Quotulatiousness

July 17, 2014

Venice as an urban model

Filed under: Europe, History, Humour, Italy — Tags: — Nicholas @ 08:46

James Lileks just spent a few weeks in Venice and he says it’s (still) an astonishing place:

Urbanists often use European cities as a model for everything that’s right and true and good about cities. American cities are spread out, so people have to drive along, instead of standing on a public transport next to a man who is muttering about chemtrails and has the personal funk of a Dumpster outside a urinalysis lab. European cities are compact, with everyone living on top of one another in picturesque piles with the square footage of the average American auto trunk. European cities are Walkable, which is the chief virtue nowadays. Well, ancient Rome was Walkable. A collection of Neolithic huts was Walkable. Apparently American cities are strewn with tacks and rattlesnakes and feature large open pits with spikes on the bottom. No one can walk there.

There’s one city no one seems to hold up as a model, and that’s Venice. I was just there for a while, and it’s an astonishing place — for reasons we can surely adapt here.

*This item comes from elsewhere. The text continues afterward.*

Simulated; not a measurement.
{"property": "segregation of a dopant, solute or vacancy to a planar fault", "host": "Nb", "host_structure": "bcc", "fault": "top of the slip by 1/2[1 -1 1] on (1 1 0)", "guest": "Sb on a site of Nb", "series": ["Guests on sites of Nb at the top of the slip by 1/2[1 -1 1] on (1 1 0) in bcc Nb"], "definition": "A segregation energy is that of the cell with the guest at a site, less that with it at the reference, 10.6 Å from the fault's middle. A negative one means that the fault binds the guest. The crystal has slipped by 0.50 of the vector, where its energy is highest, so a negative one lowers the barrier to slip.", "method": "r²SCAN, with plane waves and PAW, in a fixed periodic cell of 108 sites, in which the faults lie 21 Å apart and the guest 9.3 Å from its images. The learned potential PET-MAD, which knows no charge, relaxed 15 starts, with the guest or its neighbours pushed off each site. r²SCAN relaxed every atom, from each ideal site, keeping each start's symmetry, with each atomic plane's centre held sideways. The plane waves faded out smoothly about a cutoff of 330 eV, with Gaussian smearing of 0.2 eV, and energies are taken to zero width. It was relaxed on 4×3×1 k-points, and its energy is on 7×6×2 (generalised). The DFT code's search for lower electronic states ran on each final structure, on the coarser mesh, and included magnetic ones. PBEsol and RPBE repeated the main sites as single points on r²SCAN's structures, at 300 and 300 eV. The structures were scaled by 0.991 for PBEsol and 1.008 for RPBE, which brings the pure host to that functional's own volume. There is no spin–orbit coupling, and no vibration or temperature. Neighbours are listed out to 3.49 Å, or to 1.22 times the nearest one's distance if that is more.", "known_errors": "These segregation energies haven't been checked against measurements. Wider or longer cells, or denser k-meshes, moved the energies of ten substitutional solutes in nonmagnetic elemental metals by 0.005 eV (5%) on average, and at most by 0.02. Larger cells weren't tried in compounds. A search with three times the starts and no symmetry changed one of 13 cases drawn at random, none of them an interstitial, by over 0.01 eV. That was Ni in TiN, by 0.06, which can leave its site in several directions. A metal's expansion is an estimate, corrected by the finer mesh's stress and a guessed stiffness, and can differ by 0.05 Å from its relaxed structure's.", "segregation_energy_on_the_site_nearest_the_fault's_middle_eV": {"r2SCAN": -0.045, "PBEsol": -0.071, "RPBE": -0.077}, "agreement": "The methods agree on the sign. They span 0.032, or 50% of their mean size.", "sites": [{"height_ang": -1.25, "segregation_energy_eV": {"r2SCAN": -0.045, "PBEsol": -0.071, "RPBE": -0.077}, "r2SCAN": {"without_the_guest": {"neighbours_ang": "4 Nb at 2.861, 2 Nb at 2.868, 2 Nb at 2.882, 2 Nb at 3.304, 2 Nb at 3.310", "bader_charge_e": -0.02}, "neighbours_ang": "1 Nb at 2.863, 1 Nb at 2.871, 2 Nb at 2.914, 1 Nb at 2.920, 2 Nb at 2.926, 1 Nb at 2.930, 2 Nb at 3.221, 1 Nb at 3.225, 1 Nb at 3.248", "move_off_the_site_ang": 0.13, "bader_charge_e": -1.08, "segregation_on_the_coarser_mesh_eV": -0.043}}, {"height_ang": -3.6, "segregation_energy_eV": {"r2SCAN": 0.189, "PBEsol": 0.185, "RPBE": 0.173}, "r2SCAN": {"without_the_guest": {"neighbours_ang": "2 Nb at 2.846, 4 Nb at 2.861, 2 Nb at 2.868, 2 Nb at 3.291, 2 Nb at 3.304, 2 Nb at 3.310", "bader_charge_e": 0.02}, "neighbours_ang": "3 Nb at 2.916, 1 Nb at 2.922, 2 Nb at 2.930, 1 Nb at 2.947, 1 Nb at 2.952, 1 Nb at 3.252, 3 Nb at 3.268, 2 Nb at 3.308", "move_off_the_site_ang": 0.01, "bader_charge_e": -1.07, "segregation_on_the_coarser_mesh_eV": 0.189}}, {"height_ang": -5.91, "segregation_energy_eV": {"r2SCAN": 0.092}, "r2SCAN": {"without_the_guest": {"neighbours_ang": "2 Nb at 2.846, 6 Nb at 2.862, 2 Nb at 3.291, 4 Nb at 3.305", "bader_charge_e": 0.01}, "neighbours_ang": "5 Nb at 2.922, 3 Nb at 2.926, 1 Nb at 3.274, 2 Nb at 3.279, 1 Nb at 3.287, 2 Nb at 3.297", "move_off_the_site_ang": 0.03, "bader_charge_e": -1.08, "segregation_on_the_coarser_mesh_eV": 0.102}}, {"height_ang": -8.25, "segregation_energy_eV": {"r2SCAN": -0.011}, "r2SCAN": {"without_the_guest": {"neighbours_ang": "8 Nb at 2.862, 6 Nb at 3.305", "bader_charge_e": 0.0}, "neighbours_ang": "7 Nb at 2.930, 1 Nb at 2.934, 2 Nb at 3.279, 3 Nb at 3.291, 1 Nb at 3.295", "move_off_the_site_ang": 0.0, "bader_charge_e": -1.08, "segregation_on_the_coarser_mesh_eV": 0.001}}, {"height_ang": -10.59, "role": "the reference", "stands_at_eV": 0.0, "r2SCAN": {"without_the_guest": {"neighbours_ang": "8 Nb at 2.861, 6 Nb at 3.304", "bader_charge_e": 0.0}, "neighbours_ang": "4 Nb at 2.928, 4 Nb at 2.934, 2 Nb at 3.277, 4 Nb at 3.287", "move_off_the_site_ang": 0.0, "bader_charge_e": -1.08}}], "change_in_the_fault's_energy_for_each_percent_of_those_sites_mJ_per_m2": {"about": "It's an estimate for dilute guests spread at random, with no segregation. One part sums the energies on the 6 atomic planes of Nb nearest the fault, and is uncertain by about 1.4, from the reference alone. The other is from the fault's own stress, as each per cent changes the lattice by +0.047%, taken as alike along all axes.", "r2SCAN": 10.7, "its_parts": {"from_the_sites": 9.8, "from_the_lattice": 0.9}}, "relaxation_volume_at_the_reference_from_the_cell's_pressure_r2SCAN_ang3": 2.5, "clean_fault_r2SCAN": {"energy_mJ_per_m2": 670, "expansion_along_the_normal_ang": 0.15, "volume_for_each_site_ang3": 18.16}, "perfect_crystal_r2SCAN": {"space_group": "Im-3m (229)", "unstrained_cell_to_which_the_indices_refer": {"a_ang": 3.304, "b_ang": 3.304, "c_ang": 3.304, "alpha": 90.0, "beta": 90.0, "gamma": 90.0}, "bulk_modulus_at_fixed_shape_and_sites_GPa": 174}, "structures_r2SCAN": {"about": "The atoms are those nearest the guest, in Å from it, with z along the fault's normal.", "cell_ang": [[7.629, -5.395, 0.0], [1.907, 10.79, 0.0], [-1.431, 0.0, 21.181]], "at_a_height_of_-1.25_ang": ["Sb 0.000 0.000 0.000", "Nb -1.006 -1.363 -2.308", "Nb 1.010 1.390 -2.301", "Nb 0.948 -2.751 0.143", "Nb -2.913 0.079 0.116", "Nb 2.918 -0.054 0.113", "Nb 1.416 0.053 2.558", "Nb -0.942 2.768 0.157", "Nb -1.425 -0.005 2.560", "Nb 1.902 -1.346 -2.222", "Nb -1.896 1.369 -2.218", "Nb -1.900 -2.602 0.139", "Nb 1.900 2.630 0.142", "Nb -0.479 -2.754 2.667", "Nb 0.477 2.786 2.677", "Nb 2.371 -2.669 2.630", "Nb -2.381 2.697 2.639", "Nb 0.002 0.013 -4.569", "Nb -0.009 -4.033 -2.200", "Nb 0.007 4.058 -2.197", "Nb -3.845 -1.326 -2.230", "Nb 3.838 1.354 -2.234", "Nb -3.811 2.712 0.134", "Nb -4.263 0.008 2.637", "Nb -3.332 -2.715 2.644", "Nb 3.347 2.732 2.644", "Nb 0.477 -1.319 4.951", "Nb -0.486 1.347 4.956"], "at_the_reference": ["Sb 0.000 0.000 0.000", "Nb 0.979 1.374 -2.392", "Nb -0.979 -1.374 2.392", "Nb 0.979 1.376 2.393", "Nb -0.979 -1.376 -2.393", "Nb -0.973 2.767 -0.002", "Nb 0.973 -2.767 0.002", "Nb 2.934 -0.002 -0.003", "Nb -2.934 0.002 0.003", "Nb 1.895 2.674 -0.002", "Nb -1.895 -2.674 0.002", "Nb -1.897 1.345 2.322", "Nb -1.897 1.343 -2.325", "Nb 1.897 -1.343 2.325", "Nb 1.897 -1.345 -2.322", "Nb 3.815 -2.697 0.000", "Nb -0.003 4.050 2.347", "Nb 0.003 -4.050 -2.347", "Nb -0.002 4.049 -2.351", "Nb 3.822 1.343 2.347", "Nb -3.822 -1.343 -2.347", "Nb 0.002 -4.049 2.351", "Nb 0.003 0.000 -4.683", "Nb -0.003 0.000 4.683", "Nb 3.822 1.345 -2.350", "Nb -3.822 -1.345 2.350"]}, "run_times": ["r²SCAN relaxation of the perfect crystal, in the DFT code (1 atoms): 10 s on 8 vCPUs (AMD EPYC).", "r²SCAN single points of the perfect crystal, in the DFT code (9 atoms): 92 s on 8 vCPUs (AMD EPYC).", "r²SCAN relaxations and single points along a slip, in the DFT code (9 atoms): 544 s on 16 vCPUs (AMD EPYC).", "a search of a guest's sites and forms on the learned potential PET-MAD (108 atoms): 36 s on 16 vCPUs (Intel Xeon).", "r²SCAN runs of the wide cell without a guest, in the DFT code, 2 runs (108 atoms): 255 to 439 s each on 16 vCPUs (AMD EPYC).", "r²SCAN relaxation and single point of a guest at one site, in the DFT code, 5 runs (108 atoms): 1,261 to 2,204 s each on 16 vCPUs (AMD EPYC, AMD EPYC 9755, Intel Xeon).", "PBEsol search for the perfect crystal's volume, in the DFT code (1 atoms): 4 s on 8 vCPUs (AMD EPYC).", "PBEsol single points on r²SCAN's structures, in the DFT code, 3 runs (108 atoms): 429 to 577 s each on 16 vCPUs (AMD EPYC, AMD EPYC 9755, Intel Xeon).", "RPBE search for the perfect crystal's volume, in the DFT code (1 atoms): 4 s on 8 vCPUs (AMD EPYC).", "RPBE single points on r²SCAN's structures, in the DFT code, 3 runs (108 atoms): 367 to 449 s each on 16 vCPUs (AMD EPYC)."]}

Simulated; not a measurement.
{"series": "Loss of X from GaX as a radical, in the gas", "what_changes": "the ligand X", "about": "These values are gathered from the members' own records, and the series may have further members that aren't given here. A pair of members is compared in the methods that have both. The methods disagree on it if two put it in opposite orders, each by more than any stated margin, and it's otherwise too close to tell if one is within that margin. Signs are counted likewise. A percentage is null where the mean size is within the margin. Agreement between methods doesn't show that they're right.", "quantities": [{"quantity": "the reaction's enthalpy at 298 K, in kJ/mol", "methods_and_checks": ["Single points, in Gaussian bases, on PBE0-D3(BJ) structures, with shared vibrational and spin–orbit terms. CCSD(T) is in a triple-zeta basis, with MP2's correction to quadruple zeta. A member may never have been made. The check that follows covers only the members that are marked as within it. On 36 measured main-group bond enthalpies (nearly all to H, halogens or alkyls, and none of them to Ga or In), ωB97M-V is off by a mean of 10 kJ/mol (3.1%), and passes the marks that were set beforehand."], "members": [{"member": "GaCp (X = Cp)", "ωB97M-V": 350.2, "PBE0-D3(BJ)": 348.9, "r²SCAN-D4": 347.4, "ωB97M(2)": 364.5, "CCSD(T)": 355.7}, {"member": "Ga(MeCp) (X = MeCp, methylcyclopentadienyl)", "ωB97M-V": 337.7, "PBE0-D3(BJ)": 335.7, "r²SCAN-D4": 334.0, "ωB97M(2)": 353.3, "CCSD(T)": 346.1}, {"member": "Ga(EtCp) (X = EtCp, ethylcyclopentadienyl)", "ωB97M-V": 338.6, "PBE0-D3(BJ)": 336.2, "r²SCAN-D4": 334.4, "ωB97M(2)": 354.9, "CCSD(T)": 347.6}, {"member": "Ga(iPrCp) (X = iPrCp, isopropylcyclopentadienyl)", "ωB97M-V": 340.8, "PBE0-D3(BJ)": 338.0, "r²SCAN-D4": 336.2, "ωB97M(2)": 356.4, "CCSD(T)": 348.8}, {"member": "Ga(C5Me5) (X = C5Me5, pentamethylcyclopentadienyl)", "ωB97M-V": 321.9, "PBE0-D3(BJ)": 316.7, "r²SCAN-D4": 314.8, "ωB97M(2)": 339.6, "CCSD(T)": 333.6}, {"member": "Ga(allyl) (X = allyl, allyl)", "note": "The DFT code warned of allyl in CCSD(T) (reference not lowest), so that method's value is less sure.", "ωB97M-V": 219.1, "PBE0-D3(BJ)": 218.0, "r²SCAN-D4": 214.6, "ωB97M(2)": 227.0, "CCSD(T)": 223.2}, {"member": "GaH (X = H)", "ωB97M-V": 274.3, "PBE0-D3(BJ)": 262.9, "r²SCAN-D4": 268.2, "ωB97M(2)": 273.6, "CCSD(T)": 274.3}, {"member": "GaMe (X = Me)", "ωB97M-V": 262.1, "PBE0-D3(BJ)": 255.9, "r²SCAN-D4": 245.3, "ωB97M(2)": 264.8, "CCSD(T)": 259.7}, {"member": "GaEt (X = Et)", "ωB97M-V": 234.1, "PBE0-D3(BJ)": 227.3, "r²SCAN-D4": 215.8, "ωB97M(2)": 239.2, "CCSD(T)": 236.8}, {"member": "GaF (X = F)", "ωB97M-V": 578.2, "PBE0-D3(BJ)": 565.5, "r²SCAN-D4": 581.1, "ωB97M(2)": 581.3, "CCSD(T)": 575.9}, {"member": "GaCl (X = Cl)", "ωB97M-V": 461.0, "PBE0-D3(BJ)": 458.6, "r²SCAN-D4": 465.5, "ωB97M(2)": 460.6, "CCSD(T)": 453.9}, {"member": "GaBr (X = Br)", "ωB97M-V": 392.8, "PBE0-D3(BJ)": 401.9, "r²SCAN-D4": 408.5, "ωB97M(2)": 403.4, "CCSD(T)": 399.4}, {"member": "GaI (X = I)", "note": "Ga has a degenerate ground state, whose spin–orbit lowering (about 7 kJ/mol to first order) is treated only roughly, and may be missed in part or wholly. Every method shares that error.", "ωB97M-V": 318.1, "PBE0-D3(BJ)": 332.7, "r²SCAN-D4": 334.1, "ωB97M(2)": 332.1, "CCSD(T)": 328.8}, {"member": "Ga(NH2) (X = NH2, amido)", "ωB97M-V": 358.9, "PBE0-D3(BJ)": 350.0, "r²SCAN-D4": 349.2, "ωB97M(2)": 364.8, "CCSD(T)": 357.8}, {"member": "Ga(NMe2) (X = NMe2, dimethylamido)", "ωB97M-V": 298.9, "PBE0-D3(BJ)": 292.7, "r²SCAN-D4": 290.0, "ωB97M(2)": 310.4, "CCSD(T)": 308.3}, {"member": "Ga(NEtMe) (X = NEtMe, ethylmethylamido)", "ωB97M-V": 298.2, "PBE0-D3(BJ)": 292.4, "r²SCAN-D4": 290.1, "ωB97M(2)": 309.8, "CCSD(T)": 308.2}, {"member": "Ga(NEt2) (X = NEt2, diethylamido)", "ωB97M-V": 296.3, "PBE0-D3(BJ)": 290.8, "r²SCAN-D4": 288.7, "ωB97M(2)": 307.7, "CCSD(T)": 306.6}, {"member": "Ga(OH) (X = OH, hydroxo)", "ωB97M-V": 453.2, "PBE0-D3(BJ)": 442.1, "r²SCAN-D4": 450.2, "ωB97M(2)": 460.8, "CCSD(T)": 454.5}, {"member": "Ga(OMe) (X = OMe, methoxo)", "ωB97M-V": 388.8, "PBE0-D3(BJ)": 376.8, "r²SCAN-D4": 382.0, "ωB97M(2)": 400.2, "CCSD(T)": 398.1}, {"member": "Ga(OEt) (X = OEt, ethoxo)", "ωB97M-V": 388.9, "PBE0-D3(BJ)": 377.3, "r²SCAN-D4": 382.2, "ωB97M(2)": 401.4, "CCSD(T)": 400.5}, {"member": "Ga(OiPr) (X = OiPr, isopropoxo)", "ωB97M-V": 397.4, "PBE0-D3(BJ)": 386.1, "r²SCAN-D4": 390.6, "ωB97M(2)": 409.0, "CCSD(T)": 407.3}, {"member": "Ga(OtBu) (X = OtBu, tert-butoxo)", "ωB97M-V": 399.1, "PBE0-D3(BJ)": 387.7, "r²SCAN-D4": 392.1, "ωB97M(2)": 411.2, "CCSD(T)": 409.6}, {"member": "Ga(OAc) (X = OAc, acetato)", "ωB97M-V": 460.3, "PBE0-D3(BJ)": 437.1, "r²SCAN-D4": 428.3, "ωB97M(2)": 460.2}, {"member": "Ga(acac) (X = acac, acetylacetonato)", "ωB97M-V": 415.2, "PBE0-D3(BJ)": 411.3, "r²SCAN-D4": 418.6, "ωB97M(2)": 423.2, "CCSD(T)": 414.1}, {"member": "Ga(tfac) (X = tfac, trifluoroacetylacetonato)", "ωB97M-V": 423.5, "PBE0-D3(BJ)": 419.6, "r²SCAN-D4": 426.6, "ωB97M(2)": 431.0, "CCSD(T)": 422.8}, {"member": "Ga(hfac) (X = hfac, hexafluoroacetylacetonato)", "ωB97M-V": 442.1, "PBE0-D3(BJ)": 439.5, "r²SCAN-D4": 445.4, "ωB97M(2)": 448.9, "CCSD(T)": 440.7}, {"member": "Ga(thd) (X = thd, 2,2,6,6-tetramethyl-3,5-heptanedionato)", "ωB97M-V": 425.7, "PBE0-D3(BJ)": 420.8, "r²SCAN-D4": 426.8, "ωB97M(2)": 434.7, "CCSD(T)": 426.9}, {"member": "Ga(acnac) (X = acnac, 4-methylamino-3-penten-2-onato)", "ωB97M-V": 393.6, "PBE0-D3(BJ)": 390.5, "r²SCAN-D4": 395.7, "ωB97M(2)": 405.5, "CCSD(T)": 397.6}, {"member": "Ga(nacnac) (X = nacnac, N,N'-dimethyl-2,4-pentanediiminato)", "ωB97M-V": 383.9, "PBE0-D3(BJ)": 384.9, "r²SCAN-D4": 388.8, "ωB97M(2)": 400.2, "CCSD(T)": 391.3}, {"member": "Ga(Me-amd) (X = Me-amd, N,N'-dimethylacetamidinato)", "note": "The DFT code warned of Me-amd in CCSD(T) (reference not lowest), so that method's value is less sure.", "ωB97M-V": 348.4, "PBE0-D3(BJ)": 343.0, "r²SCAN-D4": 341.3, "ωB97M(2)": 359.5, "CCSD(T)": 371.6}, {"member": "Ga(iPr-fmd) (X = iPr-fmd, N,N'-diisopropylformamidinato)", "ωB97M-V": 349.0, "PBE0-D3(BJ)": 344.3, "r²SCAN-D4": 341.2, "ωB97M(2)": 359.6, "CCSD(T)": 354.5}, {"member": "Ga(iPr-amd) (X = iPr-amd, N,N'-diisopropylacetamidinato)", "ωB97M-V": 352.7, "PBE0-D3(BJ)": 347.7, "r²SCAN-D4": 345.1, "ωB97M(2)": 363.3, "CCSD(T)": 358.6}, {"member": "Ga(guan) (X = guan, N,N'-diisopropyl-2-dimethylamidoguanidinato)", "note": "ωB97M-V's reaction energy is 27 kJ/mol below CCSD(T)'s 397 (both electronic), so the main value is unsure. Its own record has more doubts.", "ωB97M-V": 357.8, "PBE0-D3(BJ)": 351.7, "r²SCAN-D4": 350.4, "ωB97M(2)": 367.8, "CCSD(T)": 384.5}, {"member": "Ga(triaz) (X = triaz, 1,3-diisopropyltriazenido)", "note": "ωB97M-V's reaction energy is 33 kJ/mol below CCSD(T)'s 375 (both electronic), so the main value is unsure. Its own record has more doubts.", "ωB97M-V": 332.4, "PBE0-D3(BJ)": 318.4, "r²SCAN-D4": 311.9, "ωB97M(2)": 341.0, "CCSD(T)": 365.1}, {"member": "Ga(dmae) (X = dmae, 2-dimethylaminoethoxo)", "ωB97M-V": 425.6, "PBE0-D3(BJ)": 405.4, "r²SCAN-D4": 399.7, "ωB97M(2)": 438.0, "CCSD(T)": 441.3}, {"member": "Ga(dmap) (X = dmap, 1-dimethylamino-2-propoxo)", "ωB97M-V": 427.4, "PBE0-D3(BJ)": 407.5, "r²SCAN-D4": 401.4, "ωB97M(2)": 440.1, "CCSD(T)": 443.9}, {"member": "Ga(dmamp) (X = dmamp, 1-dimethylamino-2-methyl-2-propoxo)", "note": "The DFT code warned of dmamp in CCSD(T) (large singles), so that method's value is less sure.", "ωB97M-V": 424.5, "PBE0-D3(BJ)": 404.3, "r²SCAN-D4": 397.4, "ωB97M(2)": 437.9, "CCSD(T)": 442.6}, {"member": "Ga(mmp) (X = mmp, 1-methoxy-2-methyl-2-propoxo)", "ωB97M-V": 420.7, "PBE0-D3(BJ)": 404.4, "r²SCAN-D4": 403.4, "ωB97M(2)": 432.2, "CCSD(T)": 432.2}, {"member": "Ga(dmp) (X = dmp, 3-dimethylaminopropyl)", "ωB97M-V": 286.1, "PBE0-D3(BJ)": 280.8, "r²SCAN-D4": 275.3, "ωB97M(2)": 295.2, "CCSD(T)": 292.5}], "agreement": {"margin": 4.0, "all methods": {"on_each_member's_sign": {"agree": 39, "disagree": 0}, "on_each_pair's_order": {"agree": 655, "disagree": 36, "too_close_to_tell": 50}}, "PBE0-D3(BJ) against ωB97M-V": {"on_each_member's_sign": {"agree": 39, "disagree": 0}, "on_each_pair's_order": {"agree": 682, "disagree": 9, "too_close_to_tell": 50}, "mean_difference": -6.98, "mean_absolute_difference_as_percent_of_the_mean_size": 2.2, "mean_absolute_difference_in_changes_between_members_as_percent_of_their_mean_size": 10.1}, "r²SCAN-D4 against ωB97M-V": {"on_each_member's_sign": {"agree": 39, "disagree": 0}, "on_each_pair's_order": {"agree": 677, "disagree": 15, "too_close_to_tell": 49}, "mean_difference": -6.8, "mean_absolute_difference_as_percent_of_the_mean_size": 2.6, "mean_absolute_difference_in_changes_between_members_as_percent_of_their_mean_size": 14.5}, "ωB97M(2) against ωB97M-V": {"on_each_member's_sign": {"agree": 39, "disagree": 0}, "on_each_pair's_order": {"agree": 696, "disagree": 0, "too_close_to_tell": 45}, "mean_difference": 9.92, "mean_absolute_difference_as_percent_of_the_mean_size": 2.7, "mean_absolute_difference_in_changes_between_members_as_percent_of_their_mean_size": 6.4}, "CCSD(T) against ωB97M-V": {"on_each_member's_sign": {"agree": 38, "disagree": 0}, "on_each_pair's_order": {"agree": 653, "disagree": 10, "too_close_to_tell": 40}, "mean_difference": 7.83, "mean_absolute_difference_as_percent_of_the_mean_size": 2.4, "mean_absolute_difference_in_changes_between_members_as_percent_of_their_mean_size": 11.4}}}, {"quantity": "the length of the bond that breaks, in Å", "methods_and_checks": ["Relaxed in PBE0-D3(BJ), in the DFT code. On 33 measured gas-phase bond lengths, PBE0-D3(BJ) is off by a mean of 0.009 Å (0.5%), and passes the marks that were set beforehand."], "members": [{"member": "GaH (X = H)", "PBE0-D3(BJ)": 1.674}, {"member": "GaMe (X = Me)", "PBE0-D3(BJ)": 2.027}, {"member": "GaEt (X = Et)", "PBE0-D3(BJ)": 2.038}, {"member": "GaF (X = F)", "PBE0-D3(BJ)": 1.783}, {"member": "GaCl (X = Cl)", "PBE0-D3(BJ)": 2.215}, {"member": "GaBr (X = Br)", "PBE0-D3(BJ)": 2.367}, {"member": "GaI (X = I)", "PBE0-D3(BJ)": 2.59}, {"member": "Ga(NH2) (X = NH2, amido)", "PBE0-D3(BJ)": 1.865}, {"member": "Ga(NMe2) (X = NMe2, dimethylamido)", "PBE0-D3(BJ)": 1.873}, {"member": "Ga(NEtMe) (X = NEtMe, ethylmethylamido)", "PBE0-D3(BJ)": 1.881}, {"member": "Ga(NEt2) (X = NEt2, diethylamido)", "PBE0-D3(BJ)": 1.894}, {"member": "Ga(OH) (X = OH, hydroxo)", "PBE0-D3(BJ)": 1.805}, {"member": "Ga(OMe) (X = OMe, methoxo)", "PBE0-D3(BJ)": 1.787}, {"member": "Ga(OEt) (X = OEt, ethoxo)", "PBE0-D3(BJ)": 1.79}, {"member": "Ga(OiPr) (X = OiPr, isopropoxo)", "PBE0-D3(BJ)": 1.789}, {"member": "Ga(OtBu) (X = OtBu, tert-butoxo)", "PBE0-D3(BJ)": 1.788}]}]}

One. No cars. It is simple to ban cars from all streets with Venice-style zoning, which ensures that most streets are three feet wide. You couldn’t get Orson Welles down these passageways without greasing both sides and shooting him out of a cannon. There are streets in this town where two people who meet going the opposite way cannot pass, but local customs dictate that the person who is taller gets down on hands and knees and the other person climbs over him. No car can enter the streets of Venice unless you lower it into a plaza with a helicopter.

Two. It is quite walkable, and your journeys will give you that marvelous sense of discovery and surprise the urbanists seek. By which I mean, you will be lost. The maps are no help; you’re on a small street named Contradore Della Caravaggissimo Magiori di Luchese, and the map shows C. del Car.Ma.Lu, if you’re lucky. And it’s in the type that makes the bottom line of an eye chart look like a tabloid headline the day war is declared.

Three. It is better than walkable: it is swimmable, and thus provides an excellent form of exercise. Remarkably, the concept of swimming from your house to work never seems to have been popular, for the same reason most people don’t bike to work: You arrive at the office wet and smelly.